**WORK INSTRUCTIONS:**
Use the text excerpt on RandomSample to answer these short questions.
(a) Which distance is set in the call that creates RandomSample_out3?
(b) What sizes are the 3 sample sets in Example 4?
(c) What does show_query(self) return when the model object is created using retrieve_model()?

**TEXT EXCERPT:**
========================

RandomSample_out3 = RandomSample(data = fs_input1,
num_sample = 20,
sampling_mode = "KMeans||",
distance = "MANHATTAN",
input_columns = ['mpg','cyl','disp','hp','drat','wt','qsec','vs','am','gear','carb'],
as_categories = ["cyl","gear","carb"],
category_weights = [1000.0,10.0,100.0,100.0,100.0],
categorical_distance = "HAMMING",
seed = 1,
seed_column = ["model"],
iteration_num = 2
)
# Print the result DataFrame
print(RandomSample_out3.result)
# Example 4 - This example uses basic sampling to select 3 sample
# sets of sizes 2, 3 and 1 rows, weighted by car weight.
RandomSample_out4 = RandomSample(data = fs_input,
num_sample = [2,3,1],
weight_column = "wt"
)
# Print the result DataFrame
print(RandomSample_out4)
- __repr__(self)
- Returns the string representation for a RandomSample class instance.
- get_build_time(self)
- Function to return the build time of the algorithm in seconds.
When model object is created using retrieve_model(), then the value returned is
as saved in the Model Catalog.
- get_prediction_type(self)
- Function to return the Prediction type of the algorithm.
When model object is created using retrieve_model(), then the value returned is
as saved in the Model Catalog.
- get_target_column(self)
- Function to return the Target Column of the algorithm.
When model object is created using retrieve_model(), then the value returned is
as saved in the Model Catalog.
- show_query(self)
- Function to return the underlying SQL query.
When model object is created using retrieve_model(), then None is returned.
|

========================

**DATASET EXCERPTS:**
{"formula": "AlSnN2H", "sg": "P-6m2", "case": "neutral H vacancy, 30-atom cell", "xc": "GGA-PBEsol", "remark": "doubtful: the moment doesn't fit the electron count, so bands are partly filled on this k-mesh", "net μ_spin per cell [μB]": 0.614, "max. atomic spin moment ms [μB]": 0.019}
{"formula": "(1 1 0) cubic Li₃Cd surface", "sg": "Fm3̄m", "case": "7.0 Å thick layer", "xc": "PBE+D3", "workfunction [eV]": 3.26}
{"formula": "monoclinic ordered BiSbSe₀.₅S₀.₅Te₂", "sg": "Cm", "xc": "r²SCAN", "Se–neighbour distance averaged over the 3 closest atoms [angstrom]": 3.002, "S–neighbour distance averaged over the 3 closest atoms [angstrom]": 2.743}
{"formula": "hexagonal ordered AlSe₀.₅S₀.₅", "sg": "P6₃mc", "case": "2D sheet, 2-layer slab", "xc": "PBE+D3(BJ)", "remark": "doubtful", "EA [eV]": 4.07}
{"formula": "fergusonite YNbO₄", "sg": "C2/c", "xc": "GGA-PBEsol", "atomic volume [A^3/atom]": 12.1, "experiment": "volume = 12.36 Å³/atom (diffraction)"}
{"formula": "tetragonal ZrTaC₂", "sg": "P4/mmm", "xc": "GGA-PBE", "a [angstrom]": 3.242, "c [angstrom]": 4.579}
{"formula": "baddeleyite (ZrO₂)", "case": "(0 0 1) facet, 10.4 Å thick layer", "xc": "LAK", "valence band maximum below the vacuum level [eV]": 7.42}
{"formula": "galena (PbS)", "sg": "Fm3̄m", "case": "neutral S self-interstitial (Sᵢ), supercell of 32 atoms, under lead-rich conditions", "xc": "MACE-MPA-0 (machine-learned potential)", "energy of formation [eV]": 2.62}
{"formula": "(0 1 0) monoclinic HfMoAs₄ surface", "sg": "Cm", "case": "10.1 Å thick layer", "xc": "r²SCAN", "workfunction [eV]": 4.51}
{"formula": "rhombohedral ordered NaCl₀.₅Br₀.₅", "sg": "R3̄m", "xc": "DFT-LDA", "ΔHf [eV per atom]": -1.88}
{"formula": "LiAlSi", "sg": "P4/nmm", "case": "(001) surface, 13.2 Å film", "xc": "RPBE+D3", "E_surf [J m⁻²]": 0.58}
{"formula": "GaAl₂Sb₃", "case": "film, in (112̄0) orientation,, ≈9-Å-thick layer, film plane {110} in the underlying cubic frame, outermost Sb exchanged for Bi", "xc": "GGA-PBE", "valence band maximum below the vacuum level [eV]": 4.31}
{"formula": "monoclinic ordered In₀.₅Al₀.₂₅Ga₀.₂₅As₀.₇₅Sb₀.₂₅", "sg": "Pm", "case": "neutral In on the As site (In_As) (next to 2 Al, 1 Ga and 1 In), 32-atom supercell, referenced to the pure elements", "xc": "GGA-PBEsol", "energy of formation [eV]": 2.27}
{"formula": "(1 1 1) cubic Ag surface", "sg": "Fm3̄m", "case": "12.0 Å thick layer", "xc": "EAM (force field)", "E_surf [J m⁻²]": 0.91, "experiment": "Ag (Fm-3m): mean surface energy = 1.14 J/m² (crystal-vapour)"}
{"formula": "rhombohedral ordered Ge₀.₁₂₅Si₀.₈₇₅", "sg": "R3m", "case": "Co-for-Si substitution (Co_Si) (site 7 of 7), 1 out of 28", "xc": "GGA-PBE", "remark": "doubtful: the moment doesn't fit the electron count, so bands are partly filled on this k-mesh", "net μ_spin per cell [μB]": 0.814, "max. atomic spin moment ms [μB]": 0.492}
{"formula": "trigonal TiSnS₃Se", "sg": "P3m1", "case": "neutral Se on the Ti site (Se_Ti), 24-atom supercell, referenced to the pure elements", "xc": "LAK", "remark": "doubtful: it includes the strain energy of another functional's geometry", "energy of formation [eV]": 5.67}
{"formula": "(1 0 1) tetragonal Ce₂O₂Te surface", "sg": "I4/mmm", "case": "3.9 Å thick layer", "xc": "PBE+D3(BJ)", "average DOS within approximately ±0.2 eV of the Fermi level [states/eV per atom]": 2.511, "spin polarization around the Fermi energy [%]": 99.93, "max. atomic spin moment ms [μB]": 0.930}
{"formula": "(0 1 0) monoclinic Tl₃AsSe₂S surface", "sg": "Cm", "case": "14.4 Å thick layer", "xc": "HSE06@PBE", "valence band maximum below the vacuum level [eV]": 5.03}
{"formula": "monoclinic Ta₅NbN₆", "sg": "Pm", "case": "vanadium-for-Ta substitution (site 1 of 5), 1 out of 10", "xc": "r²SCAN", "a [angstrom]": 5.184, "cell length b [angstrom]": 2.901, "c [angstrom]": 8.977, "average distance from the impurity site to the 3 nearest atoms [angstrom]": 1.958, "volume change per atom [%]": -1.178}
{"formula": "fluorite-type CoSi2", "sg": "Fm-3m", "xc": "GGA-PBE", "a [angstrom]": 5.358, "density ρ [g/cm3]": 4.971, "average distance from each atom to its closest neighbor [angstrom]": 2.320, "closest atom–atom distance [angstrom]": 2.320, "experiment": "a = 5.356 Å (CaF2 structure, 298 K), density = 4.95 g/cm³ (cubic)"}
{"formula": "trigonal Al₂Co", "sg": "P3̄m1", "xc": "AM05", "net magnetization [μB/atom]": 0.09}
{"formula": "(1 1 0) tetragonal Hf₅C₂N₃ surface", "sg": "I4/mmm", "case": "9.1 Å thick layer", "xc": "GGA-PBE", "workfunction [eV]": 2.72}
{"formula": "(0 0 1) tetragonal ordered Hf₀.₅Zr₀.₅O₂ surface", "sg": "P4̄2₁m", "case": "6.4 Å thick layer", "xc": "HSE06@PBE", "valence band maximum below the vacuum level [eV]": 7.54}
{"formula": "cubic ordered Sc₀.₇₅Al₀.₂₅N", "sg": "Pm3̄m", "xc": "GGA-PBEsol", "a [angstrom]": 4.389}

Calculated properties

- SiGe (F-43m) with C on 6.25% of the Si sites (1.5×10²¹ cm⁻³), ordered alloy, periodic array of neutral dopants, at the undoped r2SCAN lattice, no spin-orbit coupling: r2SCAN (remark: not checked against measurements) CB velocity ratio (doped/undoped, corrected for zone folding, at the E_F expected for 1 e⁻ per dopant) 0.91, fraction of spectral weight remaining in the unfolded conduction band at the one-electron-per-dopant filling level 76 %, fraction of conduction-band weight on carbon at the level one electron per dopant would fill to 6.4 %, conduction-band character from the original atom on the dopant site before substitution, at the one-electron-per-dopant Fermi level 3.0 %
- crystalline InGaZnO4 (R3m) at a substitutional H doping level of 1.4×10²¹/cm³ (O-site fraction 2.78%), crystal with Ga and Zn in separate layers, periodic array of neutral dopants, site beside 1 Ga and 3 Zn, at the undoped r2SCAN lattice, site symmetry m, no spin-orbit coupling: HSE06 on r²SCAN geometries (remark: not checked against measurements) v_doped/v_undoped (band velocity at the Fermi surface, supercell folding corrected) 0.93, band-unfolding weight on the Fermi surface 90 %, relative H weight in the band's Fermi-surface states 0.6 %, fraction of the band on the replaced host atom prior to doping, at the Fermi surface 1.2 %
- Si3Ge:C (P-4m2, [C] = 2.5×10²⁰ cm⁻³, 0.694% of Si sites), ordered alloy, periodic array of neutral dopants, site beside 4 Si, at the undoped r2SCAN lattice, site symmetry -42m, no spin-orbit coupling: TASK on r²SCAN geometries (remark: not checked against measurements; another form is close in energy, and other methods may prefer it) CB velocity ratio (doped/undoped, corrected for zone folding, at the E_F expected for 1 e⁻ per dopant) 1.01, fraction of spectral weight remaining in the unfolded conduction band at the one-electron-per-dopant filling level 98 %, fraction of conduction-band weight on carbon at the level one electron per dopant would fill to 0.0 %, conduction-band character from the original atom on the dopant site before substitution, at the one-electron-per-dopant Fermi level 0.2 %
- As-substituted 3C-SiC (F-43m) at a doping level of 1.8×10²¹ atoms/cm³ (3.7% of Si lattice positions), periodic dopants in charge state q = 0, undoped lattice parameters from r2SCAN, w/o SOC: HSE06 on r²SCAN geometries (remark: not checked against measurements) v_doped/v_undoped (band velocity at the Fermi surface, supercell folding corrected) 1.01, band-unfolding weight on the Fermi surface 99 %, relative As weight in the band's Fermi-surface states 4.6 %, fraction of the band on the replaced host atom prior to doping, at the Fermi surface 2.5 %
- GaN (P63mc) with Ge on 6.25% of the Ga sites (2.7×10²¹ cm⁻³), periodic array of neutral dopants, at the undoped r2SCAN lattice, no spin-orbit coupling: LAK on r²SCAN geometries (remark: not checked against measurements) v_doped/v_undoped (band velocity at the Fermi surface, supercell folding corrected) 1, band-unfolding weight on the Fermi surface 90 %, relative Ge weight in the band's Fermi-surface states 8.9 %, fraction of the band on the replaced host atom prior to doping, at the Fermi surface 2.3 %
- Sb-substituted 3C-SiC (F-43m) at a doping level of 3.0×10²¹ atoms/cm³ (6.25% of C lattice positions), periodic dopants in charge state q = 0, undoped lattice parameters from r2SCAN, w/o SOC: r2SCAN (remark: not checked against measurements) v_doped/v_undoped (band velocity at the Fermi surface, supercell folding corrected) 1.02, band-unfolding weight on the Fermi surface 71 %, relative Sb weight in the band's Fermi-surface states 9.6 %, fraction of the band on the replaced host atom prior to doping, at the Fermi surface 1.5 %
- B-doped GaAs (F-43m, 6.25% of Ga sites substituted, 1.4×10²¹ cm⁻³), periodic dopants in charge state q = 0, undoped lattice parameters from r2SCAN, w/o SOC: LAK on r²SCAN geometries (remark: not checked against measurements) CB velocity ratio (doped/undoped, corrected for zone folding, at the E_F expected for 1 e⁻ per dopant) 0.97, fraction of spectral weight remaining in the unfolded conduction band at the one-electron-per-dopant filling level 89 %, fraction of conduction-band weight on boron at the level one electron per dopant would fill to 4.5 %, conduction-band character from the original atom on the dopant site before substitution, at the one-electron-per-dopant Fermi level 3.9 %
- SiGe (space group F-43m) doped with 3.7×10²⁰ cm⁻³ P occupying 1.56% of the Si sublattice, chemically ordered alloy, periodic neutral impurities, r2SCAN lattice of the undoped host, spin-orbit coupling neglected: LAK on r²SCAN geometries (remark: not checked against measurements) v_doped/v_undoped (band velocity at the Fermi surface, supercell folding corrected) 0.95, band-unfolding weight on the Fermi surface 80 %, relative P weight in the band's Fermi-surface states 6.4 %, fraction of the band on the replaced host atom prior to doping, at the Fermi surface 0.7 %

Calculations on Ir on Si's site in 3C-SiC (space group F-43m) (charge +1) with r2SCAN + T-matrix (remark: not checked against measurements; the defect's scattering is probably a little low; a weak resonance can come from the cell's size) yield a resonant frequency of phonon–defect scattering of 3.5 THz. Calculations on Er on the Si site (Er_{Si}) in zinc-blende GeSi (space group F-43m) (off-center erbium in the +1 charge state, ordered host model) with HSE06 (partly with r2SCAN force constants) + T-matrix (remark: not checked against measurements; rough, as its electronic state depends on the k-points; the real, disordered material conducts heat much less well) yield a resonant frequency of phonon–defect scattering of 1.2 THz. With r2SCAN + T-matrix, we obtain for interstitial Ni in zinc-blende AlAs (space group F-43m) (neutral) (remark: not checked against measurements) a resonant frequency of phonon–defect scattering of 1.9 THz. Calculations on substitutional Fe (Fe_{C}) in diamond (C) (charge state q = 0) with HSE06 (partly with r2SCAN force constants) + T-matrix (remark: not checked against measurements; from a small supercell, whose images affect the defect strongly) yield a resonant frequency of phonon–defect scattering of 8.7 THz. Calculations on Sb on the Ga site (Sb_{Ga}) in GaAs (q = +1, spin S = 1/2) with r2SCAN + T-matrix (remark: not checked against measurements; the defect's scattering is probably a little low; a weak resonance can come from the cell's size; leaves out scattering by the defect's spin or reorientation) yield a resonant frequency of phonon–defect scattering of 1.4 THz. With HSE06 (partly with r2SCAN force constants) + T-matrix, we obtain for Ta in an interstitial position (Ta_{i}) in zinc-blende BAs (q = +1) (remark: not checked against measurements; from a small supercell, whose images affect the defect strongly) a resonant frequency of phonon–defect scattering of 2.3 THz. Calculations on Ir on Si's site in diamond cubic Si (space group Fd-3m) (charge +1) with HSE06 (partly with r2SCAN force constants) + T-matrix (remark: not checked against measurements; from a small supercell, whose images affect the defect strongly) yield a resonant frequency of phonon–defect scattering of 2.2 THz. With HSE06 (partly with r2SCAN force constants) + T-matrix, we obtain for Co on the Al site (Co_{Al}) in AlN (neutral charge state, spin magnetic moment 4 μB) (remark: not checked against measurements; leaves out scattering by the defect's spin or reorientation) a resonant frequency of phonon–defect scattering of 4.9 THz. With r2SCAN + T-matrix, we obtain for In on the Al site (In_{Al}) in α-Al2O3 (space group R-3c) (charge state q = 0) (remark: not checked against measurements) a resonant frequency of phonon–defect scattering of 4.1 THz. Calculations on F on the N site (F_{N}) in c-BN (charge state q = 0) with HSE06 (partly with r2SCAN force constants) + T-matrix (remark: not checked against measurements; from a small supercell, whose images affect the defect strongly; rough, as a distortion around the defect is nearly unstable) yield a resonant frequency of phonon–defect scattering of 4.8 THz. Calculations on substitutional Pd (Pd_{Ge}) in Ge (charge state q = 0) with PBEsol (partly with r2SCAN force constants) + T-matrix (remark: not checked against measurements; the change in the bonds probably reaches beyond the atoms calculated; rough, as its electronic state depends on the k-points; the host's gap nearly or wholly closes in this functional; rough, as an atom is too loosely held to be harmonic; the force constants are rough) yield a resonant frequency of phonon–defect scattering of 0.57 THz. With HSE06 (partly with r2SCAN force constants) + T-matrix, we obtain for Se on the N site (Se_{N}) in GaN (q = +1) (remark: not checked against measurements; the defect's scattering is probably a little low; a weak resonance can come from the cell's size) a resonant frequency of phonon–defect scattering of 3.3 THz. With r2SCAN + T-matrix, we obtain for Mo on the In site (Mo_{In}) in InP (charge state +1, 2 unpaired electrons) (remark: not checked against measurements; the defect's scattering is probably a little low; a weak resonance can come from the cell's size; leaves out scattering by the defect's spin or reorientation) a resonant frequency of phonon–defect scattering of 2.9 THz. Calculations on Cu in an interstitial position (Cu_{i}) in MgO (q = +1) with HSE06 (partly with r2SCAN force constants) + T-matrix (remark: not checked against measurements; the defect's scattering is probably a little low; a weak resonance can come from the cell's size; rough, as an atom is too loosely held to be harmonic) yield a resonant frequency of phonon–defect scattering of 1.6 THz.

========================

**RESULT OF THIS TASK:**
(a) "MANHATTAN"
(b) 2, 3 and 1 rows
(c) None